First we will create PD frame with all non-spatial data. We will use pd.merge() function to create a dataframe.
from functools import reduce
df1 = [id_df, soc,co_var]
df2 = reduce(lambda left,right: pd.merge(left,right,on='SiteID'), df1)
df2
Now we add NLCD Description column to the data-frame
from functools import reduce
d3 = [df2, nlcd_id]
df = reduce(lambda left,right: pd.merge(left,right,on='NLCD'), d3)
df
Now, we will merge GeoDataFrame (point_proj) with a pandas DataFrame (df) by SiteID of each each sampling location. Be
point_spdf = point_proj.merge(df, on='SiteID')
point_spdf.head()
point_spdf.to_file("Data_07/gp_point_all_data.shp")
Now we will extract projected geometry (m) from the spatial point data-frame.

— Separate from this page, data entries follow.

| compound | symmetry | case | theory | result |
|---|---|---|---|---|
| tetragonal RuSn2 | I4/mcm, No. 140 | point defect In_Sn, substituted fraction x = 1/16 | DFT-r2SCAN | energy of substitution 0.1 eV |
| monoclinic In4Ga3P6As | Cm, No. 8 | - | DFT-PBEsol | unit-cell parameter a 6.998 Å; unit-cell edge length b 4.041 Å; length of lattice vector c 23.34 Å |
| orthorhombic lithium ozonide (LiO3) | Imm2, No. 44 | - | DFT-HSE06 | average DOS within approximately ±0.2 eV of the Fermi level 0.132 states/eV per atom |
| tetragonal MnGe2 | I4/mcm, No. 140 | (101) surface plane, film thickness 13.2 Å | r2SCAN+rVV10 | average DOS within approximately ±0.2 eV of the Fermi level 0.465 states/eV per atom; spin polarization near the Fermi level -8.98 %; maximum spin magnetic moment on a single atom 3.321 μB |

# Get X (m) and Y (m) Values from geometry column
point_spdf['x'] = point_spdf.geometry.x
point_spdf['y'] = point_spdf.geometry.y
point_spdf.head()
Now we will convert geopandas data frame to pandas data frame without geometry column. We will use this data-frame for futher analysis.
import pandas as pd
point_df = pd.DataFrame(point_spdf.drop(columns=['geometry']))
# Organize variables
point_mf= point_df[['SiteID', 'long', 'lat', 'x', 'y', 'FIPS','STATE', 'COUNTY',
'SOC', 'DEM','Slope','MAP', 'MAT','NDVI','NLCD','NLCD_DES']]
point_mf.head()
point_mf.to_csv('Data_07/gp_all_data.csv', header =True, index=False)
import seaborn as sns
p, ax = plt.subplots(figsize=(10, 6))
ax=sns.boxplot(y="SOC",
x="NLCD_DES",
data=point_mf,
palette="Blues_d")
ax.axes.xaxis.label.set_text("NLCD")
ax.axes.yaxis.label.set_text("Soil OC (mg/g)")
#plt.title('Mean ± SE of Soil OC')
import plotly.express as px
fig = px.box(point_mf,
x="NLCD_DES",
y="SOC",
width=800,
height=500)
fig.update_layout(
title={
'text': "Sourface Soil Organic (mg/g)",
'y':0.95,
'x':0.5,
'xanchor': 'center',
'yanchor': 'top'},
xaxis_title="NLCD",
yaxis_title="Soil OC",
font=dict(
family="sans-serif, monospace",
size=18,
color="#7f7f7f"))
fig.show()